▸ **Exercise goal**:
Reproduce the records below exactly, but only between the lines holding "Calculations on Cu6P2S" and "of 2.70 MPa/K.", inclusive.

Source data
◇ ◇ ◇ ◇

Crystal & Symmetry & Case & Theory & Remark & Result & measured \\
\hline
Sn3ZnO4 & P4mm & - & rVV10 & - & lattice constant a 3.909 Å; lattice constant c 9.479 Å; density 5.566 g/cm³; mean distance to the nearest neighbour 2.178 Å & - \\
TiMn5Sn2 & Amm2 & +3% isotropic strain within the (100) plane & DFT (PBE) & doubtful & lattice constant a 4.308 Å; lattice constant b 5.897 Å; lattice constant c 9.600 Å; density 7.626 g/cm³; mean distance to the nearest neighbour 2.568 Å; shortest distance from Ti to its first shell of neighbours 2.503 Å & - \\
ordered Zn0.5Cd0.5Ge0.5Si0.5O3 & R3 & uniaxial strain ε = +1% along [0001] & r2SCAN meta-GGA & - & lattice constant a 4.945 Å; lattice constant c 14.56 Å; density 6.049 g/cm³; mean distance to the nearest neighbour 1.866 Å; shortest distance from Ge to its first shell of neighbours 1.855 Å; longest distance from Ge to its first shell of neighbours 1.960 Å & - \\
K4PbO4 & P-1 & under 1.5 GPa pressure & r2SCAN meta-GGA & - & lattice constant a 6.521 Å; lattice constant b 6.519 Å; lattice constant c 9.725 Å; density 3.932 g/cm³; mean distance to the nearest neighbour 2.323 Å; shortest distance from O to its first shell of neighbours 2.071 Å & K4PbO4 (P-1): a = 6.586, b = 6.584, c = 9.866 Å (diffraction, on the paper's own axes) \\
Cs3MnZn2F9 & P6_3/mmc & - & PBE+U & - & lattice constant a 6.246 Å; lattice constant c 15.07 Å & - \\
Bi2FeAlO6 & R3 & - & DFT (PBEsol) & - & lattice constant a 5.486 Å; lattice constant c 13.59 Å; density 8.393 g/cm³; mean distance to the nearest neighbour 2.001 Å & - \\
Ge4SSeTe2 & Pm & - & r2SCAN+rVV10 & - & lattice constant a 4.641 Å; lattice constant b 3.927 Å; lattice constant c 11.15 Å; density 5.365 g/cm³; mean distance to the nearest neighbour 2.593 Å; β of the conventional cell 90.47 ° & - \\
Pd6GeSi2 & P-6 & uniaxial strain ε = -1% along [0001] & r2SCAN meta-GGA & - & lattice constant a 6.581 Å; lattice constant c 3.465 Å; density 9.806 g/cm³; mean distance to the nearest neighbour 2.483 Å; shortest distance from Pd to its first shell of neighbours 2.437 Å; longest distance from Pd to its first shell of neighbours 2.970 Å & - \\
PbGeSSe & Pmc2_1 & -1.5% isotropic strain within the (010) plane & DFT (PBEsol) & - & lattice constant a 3.956 Å; lattice constant b 4.238 Å; lattice constant c 11.06 Å; density 7.001 g/cm³; mean distance to the nearest neighbour 2.520 Å; shortest distance from Pb to its first shell of neighbours 2.822 Å & - \\
W2Sn2S3Se5 & P3m1 & at 2 GPa & PBE+D3(BJ) & - & lattice constant a 3.403 Å; lattice constant c 24.28 Å; density 7.474 g/cm³; mean distance to the nearest neighbour 2.580 Å; shortest distance from W to its first shell of neighbours 2.465 Å; longest distance from W to its first shell of neighbours 2.557 Å & - \\
purple plague (AuAl2) & Fm-3m & +0.5% uniaxial strain along [111] & r2SCAN meta-GGA & - & lattice constant a 6.014 Å; density 7.661 g/cm³; mean distance to the nearest neighbour 2.603 Å; shortest distance from Al to its first shell of neighbours 2.603 Å; longest distance from Al to its first shell of neighbours 2.609 Å; mean transverse strain -0.144 % & unstrained AuAl2 (fluorite type, Fm-3m): a = 6.01 Å; unstrained AuAl2 (C1, Fm-3m): density = 7.5 g/cm³ \\
MgCr6Ge6 & P6/mmm & - & DFT (PBE) & - & lattice constant a 5.067 Å; lattice constant c 8.259 Å & - \\
Ge2Si & C2/m & - & DFT (PBEsol) & - & lattice constant a 17.24 Å; lattice constant b 3.961 Å; lattice constant c 7.921 Å; density 4.375 g/cm³; mean distance to the nearest neighbour 2.401 Å; β of the conventional cell 103.3 ° & - \\
SnReSe4 & P3m1 & under 1.5 GPa pressure & rev-vdW-DF2 & - & lattice constant a 3.667 Å; lattice constant c 11.66 Å; density 7.588 g/cm³; mean distance to the nearest neighbour 2.622 Å; shortest distance from Sn to its first shell of neighbours 2.687 Å; longest distance from Sn to its first shell of neighbours 2.695 Å & - \\
Cs4BaBr6 & R-3c & +2.4% uniaxial strain along [11-20] & DFT (PBE) & - & lattice constant a 14.29 Å; lattice constant c 17.67 Å; density 3.603 g/cm³; mean distance to the nearest neighbour 3.395 Å; shortest distance from Cs to its first shell of neighbours 3.639 Å; longest distance from Cs to its first shell of neighbours 4.163 Å & - \\
GeSi2O6 & C2 & - & DFT (PBEsol) & - & lattice constant a 8.661 Å; lattice constant b 4.924 Å; lattice constant c 5.506 Å; density 3.180 g/cm³; mean distance to the nearest neighbour 1.638 Å; β of the conventional cell 90.64 ° & - \\
Ru4Ge3C & R3 & - & DFT (PBE) & - & lattice constant a 7.070 Å; lattice constant c 7.709 Å; density 9.467 g/cm³; mean distance to the nearest neighbour 2.190 Å; shortest distance from C to its first shell of neighbours 2.042 Å; longest distance from C to its first shell of neighbours 2.114 Å & - \\
MgCo5O6 & P3m1 & at 8 GPa & DFT (PBE) & - & lattice constant a 3.168 Å; lattice constant c 15.41 Å; density 5.146 g/cm³; mean distance to the nearest neighbour 1.930 Å; mean distance from the Mg site to its 4 nearest neighbours 1.929 Å & - \\
Os2CdZn4Ga & R-3m & under 4 GPa pressure & DFT (PBE) & - & lattice constant a 4.353 Å; lattice constant c 21.42 Å; density 11.68 g/cm³; mean distance to the nearest neighbour 2.630 Å; shortest distance from Os to its first shell of neighbours 2.603 Å; longest distance from Os to its first shell of neighbours 3.120 Å & - \\
Li3Ag3Sn2 & Pmm2 & +2% isotropic strain within the (001) plane & DFT (PBEsol) & - & lattice constant a 4.790 Å; lattice constant b 6.087 Å; lattice constant c 4.872 Å; density 6.803 g/cm³; mean distance to the nearest neighbour 2.821 Å; shortest distance from Li to its first shell of neighbours 2.797 Å & - \\
ordered Hf0.5Zr0.5NiSi2 & Pm & +1.5% isotropic strain within the (001) plane & DFT-LDA & - & lattice constant a 5.199 Å; lattice constant b 3.873 Å; lattice constant c 5.501 Å; density 7.486 g/cm³; mean distance to the nearest neighbour 2.437 Å; shortest distance from Ni to its first shell of neighbours 2.335 Å & - \\
ordered Mg0.5Cd0.5Sc2Al & R-3m & -3% isotropic strain within the (10-10) plane & DFT-LDA & - & lattice constant a 4.835 Å; lattice constant c 22.78 Å; density 4.116 g/cm³; mean distance to the nearest neighbour 2.836 Å; shortest distance from Cd to its first shell of neighbours 2.833 Å; longest distance from Cd to its first shell of neighbours 2.929 Å & - \\
cubic perovskite PbSnO3 & Pm-3m & under 5 GPa pressure & r2SCAN meta-GGA & - & lattice constant a 4.039 Å; density 9.426 g/cm³; mean distance to the nearest neighbour 2.187 Å; shortest distance from Sn to its first shell of neighbours 2.019 Å; longest distance from Sn to its first shell of neighbours 2.019 Å; change in volume -2.705 % & PbSnO3 (phase not stated) at ambient pressure: density = 8.1 g/cm³ \\
NbWMo2Ge8 & Pmmm & uniaxial strain ε = +2% along [100] & DFT (PBEsol) & - & lattice constant a 3.377 Å; lattice constant b 6.582 Å; lattice constant c 8.237 Å; density 9.520 g/cm³; mean distance to the nearest neighbour 2.689 Å; shortest distance from Mo to its first shell of neighbours 2.700 Å & - \\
First-principles data

With PBEsol, quasi-harmonic to first order, we obtain for PaNi2 (Fd-3m) a direction-averaged linear CTE at 300 K from PBEsol of 12.9 ×10⁻⁶ K⁻¹, a DFT-PBEsol average linear TEC in the range 300–1000 K of 13.6 ×10⁻⁶ K⁻¹, a PBEsol Grüneisen parameter γ at 300 K of 2.40 and an isochoric thermal pressure coefficient at 300 K calculated with the PBEsol functional of 6.85 MPa/K.

With PBEsol, quasi-harmonic to first order, we obtain for La2Sb3Yb2 (I2_13) a direction-averaged linear CTE at 300 K from PBEsol of 13.9 ×10⁻⁶ K⁻¹, a DFT-PBEsol average linear TEC in the range 300–1000 K of 14.3 ×10⁻⁶ K⁻¹, a PBEsol Grüneisen parameter γ at 300 K of 1.47 and an isochoric thermal pressure coefficient at 300 K calculated with the PBEsol functional of 2.07 MPa/K.

Calculations on Ca2MgN3Ni3 (P4_2/mmc) with PBEsol, quasi-harmonic to first order yield a direction-averaged linear CTE at 300 K from PBEsol of 8.8 ×10⁻⁶ K⁻¹, a DFT-PBEsol average linear TEC in the range 300–1000 K of 10.2 ×10⁻⁶ K⁻¹, a PBEsol Grüneisen parameter γ at 300 K of 1.17 and an isochoric thermal pressure coefficient at 300 K calculated with the PBEsol functional of 2.93 MPa/K.

Measurements on BeO (P63mc) find a linear thermal expansion coefficient of 8 10⁻⁶/K (ceramic, typical value) and a Grüneisen parameter of 1.27. With PBEsol, quasi-harmonic to first order, we obtain for beryllia (P4_2/mnm) a direction-averaged linear CTE at 300 K from PBEsol of 4.7 ×10⁻⁶ K⁻¹, a DFT-PBEsol average linear TEC in the range 300–1000 K of 7.9 ×10⁻⁶ K⁻¹ and a PBEsol Grüneisen parameter γ at 300 K of 0.89.

Measurements on ZnSe (F-43m) find a linear thermal expansion coefficient of 7.1 10⁻⁶/K (273 K) and a Grüneisen parameter of 0 (zincblende, low-temperature limit, from thermal expansion). With PBEsol, quasi-harmonic to first order, we obtain for zinc-blende ZnSe (F-43m) a direction-averaged linear CTE at 300 K from PBEsol of 7.4 ×10⁻⁶ K⁻¹, a DFT-PBEsol average linear TEC in the range 300–1000 K of 8.0 ×10⁻⁶ K⁻¹, a PBEsol Grüneisen parameter γ at 300 K of 0.82 and an isochoric thermal pressure coefficient at 300 K calculated with the PBEsol functional of 1.43 MPa/K.

With PBEsol, quasi-harmonic to first order, we obtain for trisodium hexafluoroaluminate (P-31c) a direction-averaged linear CTE at 300 K from PBEsol of 26.3 ×10⁻⁶ K⁻¹, a PBEsol Grüneisen parameter γ at 300 K of 1.16 and an isochoric thermal pressure coefficient at 300 K calculated with the PBEsol functional of 3.07 MPa/K.

Calculations on Cu6P2S (Immm) with PBEsol, quasi-harmonic to first order yield a direction-averaged linear CTE at 300 K from PBEsol of 19.3 ×10⁻⁶ K⁻¹, a PBEsol Grüneisen parameter γ at 300 K of 2.43 and an isochoric thermal pressure coefficient at 300 K calculated with the PBEsol functional of 7.04 MPa/K.

Calculations on AlTi2W (Fm-3m) with PBEsol, quasi-harmonic to first order yield a direction-averaged linear CTE at 300 K from PBEsol of 7.0 ×10⁻⁶ K⁻¹, a DFT-PBEsol average linear TEC in the range 300–1000 K of 7.6 ×10⁻⁶ K⁻¹ and a PBEsol Grüneisen parameter γ at 300 K of 1.42.

With PBEsol, quasi-harmonic to first order, we obtain for Ca4Ir7As6 (Im-3m) a direction-averaged linear CTE at 300 K from PBEsol of 10.4 ×10⁻⁶ K⁻¹, a DFT-PBEsol average linear TEC in the range 300–1000 K of 10.9 ×10⁻⁶ K⁻¹, a PBEsol Grüneisen parameter γ at 300 K of 1.95 and an isochoric thermal pressure coefficient at 300 K calculated with the PBEsol functional of 4.58 MPa/K.

Calculations on Dy2Cu2As (P63/mmc) with PBEsol, quasi-harmonic to first order yield a direction-averaged linear CTE at 300 K from PBEsol of 10.0 ×10⁻⁶ K⁻¹, a DFT-PBEsol average linear TEC in the range 300–1000 K of 10.4 ×10⁻⁶ K⁻¹, a PBEsol Grüneisen parameter γ at 300 K of 1.32 and an isochoric thermal pressure coefficient at 300 K calculated with the PBEsol functional of 2.65 MPa/K.

With PBEsol, quasi-harmonic to first order, we obtain for C3Mo2Tb2 (C2/m) a direction-averaged linear CTE at 300 K from PBEsol of 5.6 ×10⁻⁶ K⁻¹, a DFT-PBEsol average linear TEC in the range 300–1000 K of 6.5 ×10⁻⁶ K⁻¹, a PBEsol Grüneisen parameter γ at 300 K of 1.20 and an isochoric thermal pressure coefficient at 300 K calculated with the PBEsol functional of 2.70 MPa/K.

Calculations on ErZnGa (P63mc) with PBEsol, quasi-harmonic to first order yield a direction-averaged linear CTE at 300 K from PBEsol of 13.1 ×10⁻⁶ K⁻¹, a DFT-PBEsol average linear TEC in the range 300–1000 K of 13.5 ×10⁻⁶ K⁻¹, a PBEsol Grüneisen parameter γ at 300 K of 1.56 and an isochoric thermal pressure coefficient at 300 K calculated with the PBEsol functional of 3.31 MPa/K.

With PBEsol, quasi-harmonic to first order, we obtain for Zr2TaCN2 (P-3m1) a direction-averaged linear CTE at 300 K from PBEsol of 7.6 ×10⁻⁶ K⁻¹, a DFT-PBEsol average linear TEC in the range 300–1000 K of 8.7 ×10⁻⁶ K⁻¹ and a PBEsol Grüneisen parameter γ at 300 K of 2.23.

Calculations on Ga4MgNa (P-6m2) with PBEsol, quasi-harmonic to first order yield a direction-averaged linear CTE at 300 K from PBEsol of 28.5 ×10⁻⁶ K⁻¹, a PBEsol Grüneisen parameter γ at 300 K of 1.80 and an isochoric thermal pressure coefficient at 300 K calculated with the PBEsol functional of 3.77 MPa/K.

Calculations on BMgPbPd6 (F-43m) with PBEsol, quasi-harmonic to first order yield a direction-averaged linear CTE at 300 K from PBEsol of 12.1 ×10⁻⁶ K⁻¹, a DFT-PBEsol average linear TEC in the range 300–1000 K of 12.8 ×10⁻⁶ K⁻¹, a PBEsol Grüneisen parameter γ at 300 K of 2.20 and an isochoric thermal pressure coefficient at 300 K calculated with the PBEsol functional of 5.63 MPa/K.

As measured, SrLaAlO4 (I4/mmm) has a linear thermal expansion coefficient of 10 10⁻⁶/K (single crystal). With PBEsol, quasi-harmonic to first order, we obtain for LSAO (I4mm) a direction-averaged linear CTE at 300 K from PBEsol of 10.8 ×10⁻⁶ K⁻¹, a DFT-PBEsol average linear TEC in the range 300–1000 K of 12.2 ×10⁻⁶ K⁻¹ and a PBEsol Grüneisen parameter γ at 300 K of 1.90.

With PBEsol, quasi-harmonic to first order, we obtain for antiperovskite InLa3N a direction-averaged linear CTE at 300 K from PBEsol of 8.3 ×10⁻⁶ K⁻¹, a DFT-PBEsol average linear TEC in the range 300–1000 K of 8.8 ×10⁻⁶ K⁻¹, a PBEsol Grüneisen parameter γ at 300 K of 1.15 and an isochoric thermal pressure coefficient at 300 K calculated with the PBEsol functional of 1.77 MPa/K.

Calculations on C4HfNb4Sn (R3m) with PBEsol, quasi-harmonic to first order yield a direction-averaged linear CTE at 300 K from PBEsol of 5.8 ×10⁻⁶ K⁻¹, a DFT-PBEsol average linear TEC in the range 300–1000 K of 6.7 ×10⁻⁶ K⁻¹ and a PBEsol Grüneisen parameter γ at 300 K of 1.59.

Calculations on HIr3Zr5 (P6_3/mcm) with PBEsol, quasi-harmonic to first order yield a direction-averaged linear CTE at 300 K from PBEsol of 9.5 ×10⁻⁶ K⁻¹, a DFT-PBEsol average linear TEC in the range 300–1000 K of 10.3 ×10⁻⁶ K⁻¹, a PBEsol Grüneisen parameter γ at 300 K of 2.16 and an isochoric thermal pressure coefficient at 300 K calculated with the PBEsol functional of 4.91 MPa/K.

◇ ◇ ◇ ◇

▸ **Answer area**:
Calculations on Cu6P2S (Immm) with PBEsol, quasi-harmonic to first order yield a direction-averaged linear CTE at 300 K from PBEsol of 19.3 ×10⁻⁶ K⁻¹, a PBEsol Grüneisen parameter γ at 300 K of 2.43 and an isochoric thermal pressure coefficient at 300 K calculated with the PBEsol functional of 7.04 MPa/K.

Calculations on AlTi2W (Fm-3m) with PBEsol, quasi-harmonic to first order yield a direction-averaged linear CTE at 300 K from PBEsol of 7.0 ×10⁻⁶ K⁻¹, a DFT-PBEsol average linear TEC in the range 300–1000 K of 7.6 ×10⁻⁶ K⁻¹ and a PBEsol Grüneisen parameter γ at 300 K of 1.42.

With PBEsol, quasi-harmonic to first order, we obtain for Ca4Ir7As6 (Im-3m) a direction-averaged linear CTE at 300 K from PBEsol of 10.4 ×10⁻⁶ K⁻¹, a DFT-PBEsol average linear TEC in the range 300–1000 K of 10.9 ×10⁻⁶ K⁻¹, a PBEsol Grüneisen parameter γ at 300 K of 1.95 and an isochoric thermal pressure coefficient at 300 K calculated with the PBEsol functional of 4.58 MPa/K.

Calculations on Dy2Cu2As (P63/mmc) with PBEsol, quasi-harmonic to first order yield a direction-averaged linear CTE at 300 K from PBEsol of 10.0 ×10⁻⁶ K⁻¹, a DFT-PBEsol average linear TEC in the range 300–1000 K of 10.4 ×10⁻⁶ K⁻¹, a PBEsol Grüneisen parameter γ at 300 K of 1.32 and an isochoric thermal pressure coefficient at 300 K calculated with the PBEsol functional of 2.65 MPa/K.

With PBEsol, quasi-harmonic to first order, we obtain for C3Mo2Tb2 (C2/m) a direction-averaged linear CTE at 300 K from PBEsol of 5.6 ×10⁻⁶ K⁻¹, a DFT-PBEsol average linear TEC in the range 300–1000 K of 6.5 ×10⁻⁶ K⁻¹, a PBEsol Grüneisen parameter γ at 300 K of 1.20 and an isochoric thermal pressure coefficient at 300 K calculated with the PBEsol functional of 2.70 MPa/K.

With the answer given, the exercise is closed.